■ **Problem to work on**
Working from the line that contains "volume: 24.5 Å³/atom" down to the last line below, repeat each line exactly.

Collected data
>>>
Calculated properties

Within r2SCAN meta-GGA, Fe2AlB2 (space group P4/mbm) is found to have a maximum atomic magnetic moment μ_max of 1.56 Bohr magnetons, a saturation magnetisation μ_0M_s of 0.79 T, a magnitude of the spin polarisation of the Fermi-level density of states of 85 % and an energy by which FM order is favored over the best competing order of 20 meV per magnetic atom. When Fe2AlB2 (orthorhombic Fe2AlB2 type, Cmmm) is measured, the ordered moment is 1.4 μB (for Fe, neutron powder diffraction). When FeAl0.5B (alloy, Cmmm) is measured, the saturation moment per atom is 0.488 μB (5 K, SQUID saturation magnetization).
MgNi3Pd4 (space group P4/mmm) was studied in r2SCAN meta-GGA (remark: the magnetic order is undecided), where its maximum atomic magnetic moment μ_max equals 0.87 Bohr magnetons, its saturation magnetisation μ_0M_s equals 0.29 T, its magnitude of the spin polarisation of the Fermi-level density of states equals 59 % and its energy by which FM order is favored over the best competing order equals -0.1 meV per magnetic atom.
MoSbS4 (space group P-1) was studied in r2SCAN+rVV10, where its V/N equals 22.5 Å³ per atom.
Within HSE06 hybrid DFT, BaMn2P2 (space group I4/mmm) is found to have a calculated band-gap energy of 1.03 eV.
LiMgZnCoMn2O8 (space group P212121) was studied in r2SCAN+U (remark: the magnetic order is undecided), where its maximum atomic magnetic moment μ_max equals 2.61 Bohr magnetons, its saturation magnetisation μ_0M_s equals 0.00 T and its energy by which FM order is favored over the best competing order equals 0.0 meV per magnetic atom.
Cs4NaPbNS3 (space group C2/m) was studied in r2SCAN meta-GGA, where its density ρ equals 3.67 g/cm3, its E_compound − E_competing phases equals 119 meV/atom and its cohesive energy (E_coh) equals 2.95 eV atom⁻¹.
Y2CdS4 (space group I-4m2) was studied in r2SCAN meta-GGA, where its V/N equals 23.1 Å³ per atom.
A (2 1 0)-oriented surface of NaBaAlTeO6 (space group F-43m) was studied in r2SCAN meta-GGA (remark: may be polar), where its surface energy σ equals 1.14 J m⁻².
Sr2AgF7 (space group P21/c) was studied in r2SCAN meta-GGA, where its calculated min. direct gap equals 1.28 eV.
Sr6CoRuSi (space group P21/m) was studied in r2SCAN meta-GGA, where its ΔE_f equals -0.15 eV atom⁻¹.
Within r2SCAN meta-GGA, CaAlO2 (space group Pc) is found to have a density ρ of 3.26 g/cm3, an E_compound − E_competing phases of 68 meV/atom, a cohesive energy (E_coh) of 5.80 eV atom⁻¹ and a density of states at the Fermi energy of 0.07 per eV per atom.
Ca2PbTe3 (space group Immm) was studied in r2SCAN+rVV10, where its V/N equals 32.9 Å³ per atom.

Compound & Space group & System & Method & Electron effective mass [mₑ] \\
\hline
hexagonal BN & - & - & rev-vdW-DF2 & 0.52 \\
CuAu-ordered Ga0.5Al0.5As & P-4m2 & -1% biaxial strain in the (001) plane & PBEsol+D3 & 0.06 \\
ordered Mg0.5Zn0.5O & C2/m & on the lattice of MgMnO2 & DFT-r2SCAN & 0.28 \\
MgGeO3 & Cm & -0.5% uniaxial strain along [100] & DFT-PBEsol & 0.23 \\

[DFT-PBEsol] Ti4AuIn3 (P4/mmm): cell volume per atom = 17.9 A^3/atom
[DFT-r2SCAN] MnFeCoSn (Pmmm), on the lattice of MnCoRuSn: magnetization M = 1.85 μ_B/atom; vs experimental value: unstrained MnFeCoSn (alloy, F-43m): saturation moment per atom 1.01 μB (SQUID magnetometry)
[DFT-PBEsol] Sr4CdHgAs4 (Cm, monoclinic) (remark: without LO-TO splitting): highest Γ-point phonon frequency = 182 cm-1
[PET-OMAD-S (machine-learned potential)] Ru3Rh (Pm-3m, cubic): S-wave velocity of the polycrystalline material = 4.077 km/s, Debye temperature Θ_D from the average sound velocity = 566.1 K
[mBEEF] La2RhPd (P4/mmm, tetragonal): heat of formation = -0.80 eV/atom
[DFT-PBEsol] Sr2Sc (R-3m, rhombohedral): product of resistivity and electron mean free path, averaged over directions = 19.76 10⁻¹⁶ Ω m², in-plane ρλ product = 19.98 10⁻¹⁶ Ω m², ρ_0λ along c = 19.34 10⁻¹⁶ Ω m², ν_H = 0.318, polycrystalline longitudinal sound velocity = 3.012 km/s, S-wave velocity of the polycrystalline material = 1.556 km/s
[r2SCAN+D3(BJ)-ATM] L21 HfPd2In: density of states within about 0.2 eV of the Fermi energy = 0.548 states/eV per atom, average v_F = 4.880 10⁵ m/s
[r2SCAN+SOC] Zn3Ag (Cmmm, orthorhombic): cell volume per atom = 14.9 A^3/atom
compound	space group	case	method	energy relative to the unstrained cell [meV/atom]	uniaxial stress, positive in tension [GPa]
rhombohedral ordered Hf0.6Ti0.4N	R-3m	+0.5% uniaxial deformation along [11-20]	MACE-MPA-0 (machine-learned potential)	0.282	1.662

First-principles data

Calculations on RuNiAl2 in P4/mmm ((110) in-plane biaxial strain of +2%) with PBE yield a density of electronic states g(E) within roughly 0.2 eV on either side of the Fermi level of 0.358 states/eV per atom and a mean Fermi speed of 5.212 10⁵ m/s.

Calculations on HfZrV2Si2Ge2 in Pmm2 (-0.75% [001] uniaxial strain) with PBEsol yield a maximum first-shell Zr–neighbour separation r_max of 2.939 Å and a ⟨ε⊥⟩ of 0.269 %.

With r²SCAN+D3(BJ), we obtain for Be4I5Br3 in P1 ((001) in-plane biaxial strain of -0.5%) an electron effective mass of 0.87 m_0.

Calculations on Na5LiS6 in Amm2 ((010) in-plane biaxial strain of +0.8%) with PBEsol yield a maximum first-shell S–neighbour separation r_max of 2.165 Å and a strain perpendicular to the (010) plane of -0.508 %.

Calculations on Nb3MoO8 in Cmmm with LDA (remark: doubtful) yield a formation energy per atom of -2.82 eV atom⁻¹.

With PBE, we obtain for GeSiS4 in I-4 (+3.6% uniaxial strain along [110], other dimensions held) an average nearest-neighbor distance of 2.171 Å, a minimum first-shell distance around S of 2.152 Å and a maximum first-shell S–neighbour separation r_max of 2.268 Å.

Calculations on AlB3N2Sb2 in R3m with revTPSS yield a density of electronic states g(E) within roughly 0.2 eV on either side of the Fermi level of 0.111 states/eV per atom.

Calculations on Cu2PbO2 in C2/c (+1.12% [001]/[010] shear strain) with PBEsol yield an electron effective mass of 0.39 m_0.

With WC, we obtain for SrCaNb2O6 in P4/mmm a density of electronic states g(E) within roughly 0.2 eV on either side of the Fermi level of 0.234 states/eV per atom.

Measurements on Fe0.5Pd0.5 (alloy, Fm-3m) find a saturation moment per atom of 1.586 μB. With PBEsol, we obtain for FePd (iron palladium) in R-3m a magnetic moment per atom of 1.60 μB per atom.

When ZrO2 (tetragonal, P42/nmc) at ambient pressure is measured, the band gap is 5.8 eV. With GW (G0W0 from PBEsol), we obtain for ZrO2 (zirconium oxide) in P42/nmc (under an applied pressure of 8 GPa) a calculated band gap of 5.69 eV.

With PBEsol, we obtain for LaBiFe2O6 in R3 ((0001) in-plane biaxial strain of -1.6%) a magnetic moment per atom of 0.60 μB per atom.

Calculations on Ca3AsPO8 in R3m (+3% axial strain along [11-20] at fixed cross-section) with HSE06@PBE yield a calculated band gap of 6.19 eV.

With PET-OMAD-S (machine-learned potential), we obtain for GeSiO4 in P-6m2 (under an applied pressure of 8 GPa) a volume per atom of 17.9 Å3/atom.

With PBE, we obtain for Pb2ZrTiO6 (lead zirconate titanate 50/50) in P4mm ((100) in-plane biaxial strain of -2.4%) a unit cell dimension c of 8.697 Å, a ρ_calc of 7.787 g cm⁻³, an average nearest-neighbor distance of 2.066 Å, a minimum first-shell distance around Pb of 2.488 Å, a maximum first-shell Pb–neighbour separation r_max of 2.554 Å and a strain perpendicular to the (100) plane of 1.883 %.

With PBEsol, we obtain for H2CuSiO4 in Pm (remark: doubtful) an electron effective mass of 3.85 m_0.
DFT results

When RaLu2Se2Br4 (space group P21/m) is calculated with r2SCAN+rVV10, the E_f is -2.14 eV atom⁻¹.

According to SevenNet-0 (machine-learned potential), HfZr3Si4 (Pm) has an incompressibility of 141 GPa.
At the MEAM (force field) level, PdNi6 (Immm) shows an incompressibility of 187 GPa.
At the EAM (force field) level, PtAg (P4/mmm) shows an incompressibility of 192 GPa.
At the DFT-PBE level, Mg3CdO4 (P2/m) (on the lattice of Mg3ZnO4) shows an incompressibility of 208 GPa.
According to DFT-PBEsol, TiSiC2 (R3m) has an incompressibility of 189 GPa.
According to DFT-PBEsol, Na2Zn2CSe (P4mm) has an incompressibility of 28 GPa.
At the SevenNet-l3i5 (machine-learned potential) level, Cd4SSeTe2 (P4/mmm) shows an incompressibility of 58 GPa.
At the MACE-MPA-0 (machine-learned potential) level, Ti2MnCN2 (P3m1) shows an incompressibility of 172 GPa.
According to SevenNet-l3i5 (machine-learned potential), TaTi2MoCN3 (P3m1) has an incompressibility of 247 GPa.
According to SevenNet-l3i5 (machine-learned potential), La3AlO6 (R32) has an incompressibility of 112 GPa.
At the DFT-PBEsol level, CdFeO2 (P4/mmm) (in the unit cell of MgCdO2) shows an incompressibility of 164 GPa.
At the GFN1-xTB (tight binding) level, PbSi5N8 (Pm) shows an incompressibility of 145 GPa.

We ran r2SCAN meta-GGA on the (11-20) surface plane of NiAuSnBi (space group P3m1, trigonal) (film 6.3 angstroms in thickness) and found that its ⟨d_NN⟩ is 2.595 angstrom, its film thickness measured between the outermost atomic centers is 4.622 angstrom and its shortest interatomic distance d_min is 2.506 angstrom.
When the (100) surface of SrScPt2Zn (space group I-4m2) (10.4 Å film) is calculated with r2SCAN meta-GGA, the ⟨d_NN⟩ is 2.716 angstrom, the film thickness measured between the outermost atomic centers is 8.410 angstrom and the shortest interatomic distance d_min is 2.532 angstrom.
When a (100) film of CaPdAuGa2 (about 8 Å thick (on the ordered crystal's own axes), with Cu for the outermost Au) is calculated with DFT (PBEsol), the ⟨d_NN⟩ is 2.581 angstrom, the out-of-plane distance between the outermost atoms is 6.437 angstrom and the distance from a substituted site to the nearest host atom in the film is 2.439 angstrom.
We ran r2SCAN meta-GGA on the (100) surface plane of Ru4NiSi5 (space group C2/m, monoclinic) (film 11.7 angstroms in thickness) and found that its ⟨d_NN⟩ is 2.363 angstrom, its film thickness measured between the outermost atomic centers is 10.39 angstrom and its shortest interatomic distance d_min is 2.294 angstrom.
| compound | symmetry | case | measured | theory | remark | result |
|---|---|---|---|---|---|---|
| monoclinic lutetium tungsten oxide (LuWO<sub>4</sub>) | P2/c | - | - | r²SCAN+U | - | magnetic moment 0.00 μB per atom |
| Ruddlesden–Popper Sr<sub>3</sub>Ti<sub>2</sub>O<sub>7</sub> | - | - | - | HSE06 | - | calculated least direct gap 3.76 eV; density 5.08 g/cm³; energy above competing phases -2 meV/atom |
| orthorhombic erbium cobalt silicide (ErCoSi<sub>2</sub>) | Cmcm | - | - | r2SCAN | - | volume 15.7 Å³ per atom |
| monoclinic Nb<sub>6</sub>C<sub>5</sub>(131) | C2/m | - | - | RPBE | - | adsorption energy of O by RPBE -0.964 eV |
| CuGa3As2Se2 | P-4m2 | - | - | r²SCANh | - | calculated band gap 0.93 eV |
| monoclinic Cu<sub>16</sub>Hg<sub>7</sub>MnGe<sub>8</sub>S<sub>32</sub> | Cm | - | - | r2SCAN | - | density 5.35 g/cm³; energy above competing phases 3 meV/atom; cohesive energy 3.44 eV/atom |
| monoclinic Cu<sub>2</sub>HgSiSeS<sub>3</sub> | Cm | - | - | r2SCAN | - | electronic permittivity by r2SCAN 8.63 |
| CaBiTaO5 | Pbca | (001) surface | - | r2SCAN | - | surface energy 0.68 J/m² |
| tetragonal mercury tin arsenide (HgSnAs<sub>2</sub>) | I-42d | (100) facet | - | RPBE | - | surface energy 0.22 J/m² |
| rhombohedral zirconium oxide (Zr<sub>3</sub>O<sub>2</sub>) | R-3c | (0001) facet | - | PBEsol | - | surface energy 1.78 J/m² |
| orthorhombic Mn-Fe-Ga compound Mn<sub>3</sub>Fe<sub>3</sub>Ga<sub>2</sub>(112) | Pmmm | - | - | r2SCAN | - | adsorption energy of COOH by r2SCAN -1.53 eV; adsorption energy of HCOO by r2SCAN -2.27 eV; adsorption energy of COOH less that of HCOO by r2SCAN 0.736 eV |
| triclinic Sr<sub>24</sub>Hf<sub>6</sub>O<sub>35</sub>Te(1-10) | P1 | - | - | r2SCAN | perhaps lowered by a distortion | surface energy 0.76 J/m² |
| tetragonal Cr-Ni-Sn compound CrNi<sub>6</sub>Sn | P4/mmm | - | - | r2SCAN | - | bulk modulus 191 GPa |
| rhombohedral Ir-Pt compound IrPt(0001) | R-3m | - | - | r2SCAN | - | work function 5.48 eV |
| orthorhombic barium aluminum antimonide (Ba<sub>3</sub>AlSb<sub>3</sub>) | Cmce | - | density 4.998 g/cm³ (orthorhombic, calculated from the unit cell, X-ray diffraction) | r2SCAN | - | density 4.87 g/cm³; energy above competing phases -38 meV/atom; cohesive energy 3.62 eV/atom |
| monoclinic Ga<sub>2</sub>Sb<sub>2</sub>Te<sub>5</sub> | C2/m | - | - | rev-vdW-DF2 | - | magnetic moment 0.00 μB per atom |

First-principles data

crystal & symmetry & functional & result \\
\hline
Fe3Ga & I4/mmm & r²SCAN & average Bader charge of Fe 0.03 e; average Bader charge of Ga -0.08 e \\
AuCuPt & I4mm & r²SCAN & 5d orbital population per Pt atom (occupied states) 9.2; barycentre of the filled part of the Pt 5d band referenced to the Fermi energy -2.80 eV; 3d orbital population per Cu atom (occupied states) 9.8; barycentre of the filled part of the Cu 3d band referenced to the Fermi energy -2.42 eV; 5d orbital population per Au atom (occupied states) 9.7; barycentre of the filled part of the Au 5d band referenced to the Fermi energy -4.51 eV \\
Ca4H14Mg3 & P-62m & HSE & calculated direct gap Eg^dir 4.29 eV; calculated band gap with SOC 4.21 eV \\
Mg2CoRhSb2 & Ibam & r²SCAN & net magnetic moment μ 0.20 μ_B/atom \\
C12H12Cl4N2Pt & P-1 & r2SCAN+rVV10 & calculated band gap 1.07 eV \\
C19H18ClNO & P-1 & r2SCAN+rVV10 shifted to the HSE06 gap & refractive index at 589 nm at 39° to the c axis 1.73; refractive index at 589 nm for light polarized at 43° to a 1.89; refractive index at 589 nm for light polarized at 47° to a 1.93 \\
FeHf6Si2 & P-62m & r²SCAN & calculated band gap with SOC 0.00 eV \\
Cl4LiPd & P-1 & r2SCAN+rVV10 & enthalpy of formation -1.14 eV per atom \\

We ran WC on Hf substituting for Nb in Li2NbBiO6 (space group R3) (1 in 4) and found that its net spin magnetisation per cell is 0.988 Bohr magnetons and its largest atomic spin magnetic moment is 0.115 Bohr magnetons.

When a (001) film of cobalt (Co) (thickness ≈ 9 Å) is calculated with RPBE, the electron work function is 4.5 eV.

When Sn replacing Al (Sn_Al) (next to 11 Al, 2 Cu and 2 Ir) in IrPtCu2Al8 (space group C222) (sublattice concentration 1/24) is calculated with PET-OMAD-S (machine-learned potential), the substitution energy E_sub is 0.5 eV.

We ran r²SCAN on neutral H in an interstitial position (H_i) in LaAu (space group Cmcm) (La-rich chemical potentials, 24 atoms per supercell, biaxial ε∥ = -0.5% in (001)) and found that its formation energy is -0.5 eV.

We ran HSE06 on a PNbS4(100) slab (space group I-4) (5.6 Å slab) (remark: doubtful: the cells may differ in a second way, such as a distortion that only some of them made, so their differences needn't come from the stated change) and found that its computed minimum direct band gap is 1.948 eV.

We ran PBEsol on a neutral O vacancy (Vac_O) (next to 1 Co, 3 Li and 2 V) in Li3Co2VO6 (space group C2/m) (24-site supercell) and found that its average displacement of first-nearest-neighbor atoms away from the defect site is 0.045 angstrom and its greatest distance moved by any host atom is 0.136 angstrom.

We ran PBE on neutral H in an interstitial position (H_i) in Hf5CN4 (space group I4/m) (supercell size: 30 atoms, reference: pure elements) and found that its formation energy is 1.5 eV.

When a Pb4SnS3Te2(010) slab (space group I4mm) (9.3 Å slab) is calculated with r²SCAN, the electron affinity is 3.5 eV.

We ran WC on a GaInO3(11-20) slab (space group R3c) (5.3 Å slab) (remark: doubtful: it includes the strain energy of another functional's geometry) and found that its surface energy is 1.3 J/m².

We ran PBEsol on the (100) surface of Li2ScInO4 (space group I-4m2) (10.6 Å film) and found that its electron affinity is 2.7 eV.

We ran LDA on a sheet of HfZrSe2Te2 (space group Pm) (layer number N = 1) (remark: doubtful) and found that its electron work function is 5.1 eV.

We ran HSE06 on P replacing Sb (P_Sb) in Ca4In4SbAs3 (space group R3m) (sublattice concentration 1/4) and found that its computed ε(lowest unoccupied) − ε(highest occupied) is 0.068 eV.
Calculated properties

[HSE06] V_O near the interface of m-HfO₂ (001) over amorphous SiO₂, at a depth of 1.9 Å in amorphous SiO₂ from interface 2, 2-fold coordinated by Si (remark: one site in one model; a metastable level; this method missed its lab check): optical charge-transition level (+1 → 0) above E_V of m-HfO₂ = 3.06 eV, structural relaxation energy after vertical charging, q = +1 to q = 0 = 2.01 eV, mass-weighted displacement ΔQ between charge states +1 and 0 = 2.9 amu^½ Å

Simulation summary

We ran PBE on RbSbSe₂ (C2/c) and found that its net magnetic moment is 0.0 μB/atom.
We ran r2SCAN+rVV10 on LaAlN₂ (P4/nmm) and found that its net magnetic moment is 0.0 μB/atom.
We ran r2SCAN+U+rVV10 on Rb₂MoBr₆ (P4/mnc) and found that its net magnetic moment is 0.0 μB/atom.
When LuPdCd (P6̄2m) is calculated with r2SCAN, the net magnetic moment is 0.0 μB/atom.
When Ca₂P₂Se₆ (P2₁/c) is calculated with r2SCAN, the net magnetic moment is 0.0 μB/atom.
We ran rev-vdW-DF2 on LaHCl₂ (P6₃/mmc) and found that its net magnetic moment is 0.0 μB/atom.
When K₂AgVS₄ (Fddd) is calculated with PBE, the net magnetic moment is 0.0 μB/atom.
We ran r2SCAN on ordered Sc₀.₅Al₀.₅N (R3̄m) and found that its net magnetic moment is 0.0 μB/atom.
First-principles data

When tetragonal Cd<sub>2</sub>Ge<sub>7</sub>O<sub>16</sub> in #117 (gap: HSE06, wavelength: 589, thickness: 500) is calculated with r2SCAN with independent particles and HSE06's gap, at 589 nm, the n at 589 nm (for ħω < direct E<sub>g</sub>) is 1.839 and the double refraction at 589 nm (if that is longer than the direct-gap wavelength) is 0.004. When monoclinic CaNaO<sub>6</sub>TaTi in #4 is calculated with r2SCAN meta-GGA, the bulk modulus B<sub>0</sub> is 150 GPa. We ran HSE06 hybrid DFT on rhombohedral AlAuS<sub>2</sub> in #166 and found that its calculated E<sub>g</sub> is 2.51 eV. We ran r2SCAN meta-GGA on CaPo in Fm-3m and found that its crystallographic density D<sub>x</sub> is 5.92 g cm⁻³, its energy relative to competing phases is -428 meV/atom and its atomization energy per atom is 3.77 eV per atom. Experimentally, it has a density of 6.04 g/cm³ (halite type). When the (2 1 0) antiperovskite BPbSc<sub>3</sub> surface is calculated with r2SCAN meta-GGA, the vacuum work function is 3.50 eV. We ran Boltzmann equation in r2SCAN on orthorhombic CdO<sub>5</sub>Zn<sub>4</sub> in #36 (temperature: 300) and found that its average κ<sub>L</sub> at 300 K (BTE, r2SCAN) is 10.93 W/m-K, its 300 K lattice thermal conductivity (LTC) in the lowest-κ direction from r2SCAN Boltzmann transport calculations is 8.60 W/m-K, its κ<sub>L</sub> anisotropy (max/min) at 300 K from the r²SCAN phonon BTE is 1.65, its mean phonon Γ/ω (r2SCAN, 300 K) is 1.1 % and its wave-like tunneling fraction of the lattice thermal conductivity at 300 K calculated with r2SCAN is 3.41 %. We ran r2SCAN meta-GGA on Sc3RuB7 in Cmcm and found that its net magnetic moment μ is 0.00 μB per atom. We ran G₀W₀@r2SCAN on trigonal CaGe<sub>2</sub> (calcium digermanide) in #164 and found that its G0W0 quasiparticle lifetime of electrons 2 eV above the Fermi level is 12.3 fs, its G₀W₀ IMFP for 2 eV electrons is 5.6 nm, its G₀W₀ IMFP for 5 eV electrons is 1.1 nm, its inelastic lifetime τ of 2 eV holes in the G0W0 approximation is 12.5 fs and its G0W0 hole inelastic mean free path at 2 eV is 7.4 nm.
First-principles data

Formula  System  Theory  Remark  Result
a-SiO₂ surface, OH coverage 4.1 nm⁻²  reaction O-SiCl3* + H2O → O-SiCl2(OH)* + HCl (co-reactant's ligand exchange; following O-H* + SiCl4 → O-SiCl3* + HCl; the grafted Si is bonded to one O of the surface), surface cell area 1.45 nm²  ωB97M-V//r2SCAN+rVV10  r2SCAN+rVV10 missed its lab check on barriers; a higher saddle may lie on the way; one patch of a glass that a learned potential made  activation energy from the adsorbed state 0.87 eV; transition state energy with respect to the isolated reactants 0.35 eV; ΔE‡_rev (adsorbed products) 0.81 eV
Si(111), with one H on each top Si atom  etch step (*Si)SiHF2 → *SiH + SiF2(g) (SiF2 leaving), 1.15 nm² cell  RPBE//r2SCAN+rVV10  r2SCAN+rVV10 missed its lab check on barriers  activation barrier 2.17 eV; barrier for the reverse step, starting from the adsorbed products 0.90 eV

Simulation summary

Formula	Space group	System	Method	a-axis length [Å]	Cell length c [Å]	Mass per unit volume [g/cm³]	⟨dNN⟩ [Å]	Minimum first-shell coordination distance d_min of Np [Å]	Maximum first-shell Np–neighbour separation r_max [Å]
Al₈Cu₄Np	I4/mmm	+4.5% biaxial strain in the (001) plane	PBEsol	9.132	4.927	5.716	2.647	3.157	3.456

Calculated properties

## LuAlBr2Cl4 (space group P1)
rVV10 results
volume: 27.1 Å³/atom

## Zr2Ta3CN4 (space group P3m1)
DFT (PBEsol) results
bulk modulus: 293 GPa

## cubic barium fluoride, fluorite (C1) input geometry
DFT (PBEsol) results
formation energy: -3.93 eV/atom
experiment: formation enthalpy = -1207.1 kJ/mol, or -4.1703 eV/atom (298 K)

## Ba3CaN2O (space group P4/mmm)
HSE06 hybrid DFT results
volume: 24.5 Å³/atom

## Hf2CuSb3 (space group P-4m2)
PET-OMat-S (machine-learned potential) results
remark: without LO-TO splitting
highest zone-center phonon: 161 cm-1

## WPb2CaO6 (space group C2/m)
QSGW results
computed band gap: 3.80 eV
<<<
■ **Exercise answer**
volume: 24.5 Å³/atom

## Hf2CuSb3 (space group P-4m2)
PET-OMat-S (machine-learned potential) results
remark: without LO-TO splitting
highest zone-center phonon: 161 cm-1

## WPb2CaO6 (space group C2/m)
QSGW results
computed band gap: 3.80 eV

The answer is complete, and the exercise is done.